Given that the blog post dates from June 2024 one can possibly assume that the situation has gotten way worse since then - judging from the forums here the majority seems to suffer from this kind of attacks to a massive amount only since autumn last year. The start on the other hand was earlier: According to Trend Micro the first offerings for these started in 2014.
 
If I can identify those as a hobbyist running a small forum it should be possible for anyone. Seems like a bit of a mystery why they are not simply cut off - it is such a small number in comparison, even if it were three, four, five or ten times as many as I identified. A bit frustrating.
Totally with you on the frustration, but I'm afraid that's where having a non-centralised global network of networks comes into play.

As you've found you are totally at liberty to not serve/accept traffic to those networks. Likewise the companies you choose to peer your network with you can select them based on who they themselves connect to. The same for the larger tier carriers you buy transit off are free to make the decisions. However on the larger scale those carriers maintain their market positions by being neutral. Individual companies are perfectly at liberty to block those networks and some may choose to, but there isn't a central "Internet police" to do that and I'm not quite sure there should be because as ever something like that would be open to abuse. As ever with things the balance between pros and cons to weigh up.

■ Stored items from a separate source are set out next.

Computed values

Within DFT-r2SCAN, Lu4S4TeSe in C2/m is found to have a volume of 26.9 Å³/atom.
SiGe2P3 in P-1 was studied in r²SCAN+D3(BJ), where its density equals 3.471 g/cm³, its mean distance to the nearest neighbour equals 2.282 Å, its lattice constant a equals 6.209 Å, its lattice constant b equals 6.209 Å, its lattice constant c equals 7.906 Å and its mean distance from Si to its 4 nearest neighbours equals 2.288 Å.
NbTa3 in Immm (at 8 GPa) was studied in PBEsol+DMFT, where its largest lasting moment of a d shell in the paramagnet equals 0.148 μB, its largest instantaneous moment of a d shell equals 1.721 μB and its mass enhancement of the quasiparticles equals 1.027.
Within PET-OMat-S (machine-learned potential), TiNbFe in Imma is found to have an energy of formation of -0.06 eV/atom.
CdBiSbTe in R3m was studied in PET-OMat-S (machine-learned potential), where its volume equals 40.5 Å³/atom.
FeOsRhGe in F-43m was studied in DFT-PBEsol, where its lowest optical phonon at the zone centre (negative if imaginary) equals 164.7 cm⁻¹.
Within SOGGA, MgHg3SeTe3 in R3m (+1.6% biaxial strain in the (0001) plane, other dimensions held) (remark: without LO-TO splitting) is found to have a top optical phonon of 248 cm-1.
Rh3Pd3Zn3In2Ga in Cmm2 was studied in DFT (LDA), where its density of states within about 0.4 eV of the Fermi level equals 0.366 states/eV per atom.
Rh6ZnGaSn4 in P6/mmm was studied in DFT-PBEsol (remark: without LO-TO splitting), where its top optical phonon equals 301 cm-1.
RbCdTlCl6 in P312 was studied in rev-vdW-DF2, where its theoretical smallest direct gap equals 2.235 eV.
MnP-type PdSi in Pnma (-1.2% uniaxial strain along [001]) was studied in MS0, where its volume equals 14.5 Å³/atom. In experiments on unstrained PdSi (Pnma), the volume is 14.51 Å³/atom (diffraction).
SrMgGa2Al in I-4m2 was studied in PET-OMAD-S (machine-learned potential), where its shear modulus (Hill average) equals 34.93 GPa, its Young's modulus (Hill average) equals 84.42 GPa, its elastic constant C11 equals 84.37 GPa, its elastic constant C12 equals 28.64 GPa, its elastic constant C13 equals 27.80 GPa and its elastic constant C33 equals 98.00 GPa.
BaPbNb2N2O4 in I4mm was studied in LAK (remark: doubtful), where its mean electron mass equals 0.64 m_e.
Within SevenNet-l3i5 (machine-learned potential), AgBiOTe in P4/nmm (+2.25% shear strain between [001] and [110]) (remark: doubtful: the differences between the cells may be largely numerical noise or rounding; without LO-TO splitting) is found to have a top optical phonon of 355 cm-1.
Within PBEsol+D3(BJ), RbNa2BN2 in I4/mmm is found to have an elastic constant C13 of 38.68 GPa, an elastic constant C33 of 79.07 GPa, an elastic constant C44 of 9.87 GPa, a Poisson's ratio (Hill average) of 0.337, a longitudinal speed of sound in a polycrystal of 5.010 km/s and a transverse speed of sound in a polycrystal of 2.486 km/s.
Within r²SCAN+D3(BJ)-ATM, K3ScNb2O8 in P-3m1 (on the lattice of K3LuNb2O8) is found to have a lowest optical phonon at the zone centre (negative if imaginary) of 18.48 cm⁻¹, a mean electronic relative permittivity of 3.189, a long-wavelength refractive index (mean over directions) of 1.786 and a birefringence (extraordinary less ordinary index) of 0.009.
Within DFT-HSE06, Na2Ga2OSe3 in C2 (-0.5% uniaxial strain along [010]) is found to have a theoretical band gap of 2.75 eV.
Al2GaP3Ge3S3 in P31m was studied in PET-OMat-S+D3(BJ) (machine-learned potential), where its shear modulus (Hill average) equals 28.26 GPa, its Young's modulus (Hill average) equals 67.61 GPa, its highest zone-centre vibration of the computed cell equals 435.3 cm⁻¹, its energy of mixing from AlPGeS and GaPGeS in the P3m1 structure equals -2.588 meV/atom and its Poisson's ratio (Hill average) equals 0.196.
Within LAK, YLuCo4Ge4 in Cmmm (remark: doubtful: it includes the strain energy of another functional's geometry) is found to have an energy of mixing from YCo2Ge2 and LuCo2Ge2 in the I4/mmm structure of 1.599 meV/atom.
Within DFT (LDA), Au3Si in Cmmm is found to have a volume of 16.4 Å³/atom.
Within DFT-r2SCAN, LaPbS2Cl in P21/m (remark: doubtful) is found to have a hole mass (harmonic mean over directions) of 1.874 m_e.
Within DFT-HSE06, SnPS3 in R-3 (-3% uniaxial strain along [11-20], other dimensions held) is found to have a theoretical smallest direct gap of 2.364 eV.
Within PBE0, GaAl2As3 in I-4m2 (+1% uniaxial strain along [001]) is found to have a theoretical smallest direct gap of 2.753 eV.
KLi3O2 in Pn-3m was studied in GW (G0W0 from r²SCAN), where its theoretical band gap equals 4.27 eV.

If you're not doing your own direct routing (ie BGP layer) and you have an upstream provider I'd approach them and show them the data you've gathered, explore if they'd like to use that to improve the quality of their network for all they customers. Generally once you manage to reach someone suitably knowledgeable you can have a proper discussion about their setup. Granted probably easier if it's a smaller ISP and not AWS or something :)

That all said I'm surprised services like cloudflare that seem targeted at the "clean up the crud" market are not unilaterally deciding to drop traffic, or offer to on their paid tiers (maybe they do?).

Tangentially I also think larger providers could do more to allow for better reporting. Now I'm guessing if I were to email the abuse contacts for one of the ASNs on your list I might not get that far since they whole lot are probably dubious. However when it comes to finding scam sites hosted on Azure, AWS, <insert other large "cloud" provider> I think they could be more proactive about taking down customers who are very clearly breaking their own T&C. Providing better routes for reporting might help that where the company you're reporting to are nominally "good guys". Right now I think they probably turn a blind eye to a lot of the crud they might be hosting because well they are paying the bills...
 
Right now I think they probably turn a blind eye to a lot of the crud they might be hosting because well they are paying the bills...
Absolutely. I've been dealing with abuse desks for more than 25 years, in the earlier parts of that as part of my job. Back then you had two types of providers: Black hat and white hat. Nothing in between.

The black hats (which were few and well known) would ignore you while all the others acted competently and quickly and it was easy to reach them as well. In the beginning you could sometimes just phone them as the number was in the whois database. Also, often the upstream of a filthy one was willing to act. It was a breeze, working with competent professionals with an attitude and the desire to keep their networks clean.

This has all changed long ago. Today I do not bother any more with informing abuse desks as it is a waste of time and most bigger companies have deliberately created processes that make reporting as cumbersome as possible - it is fruitless anyway.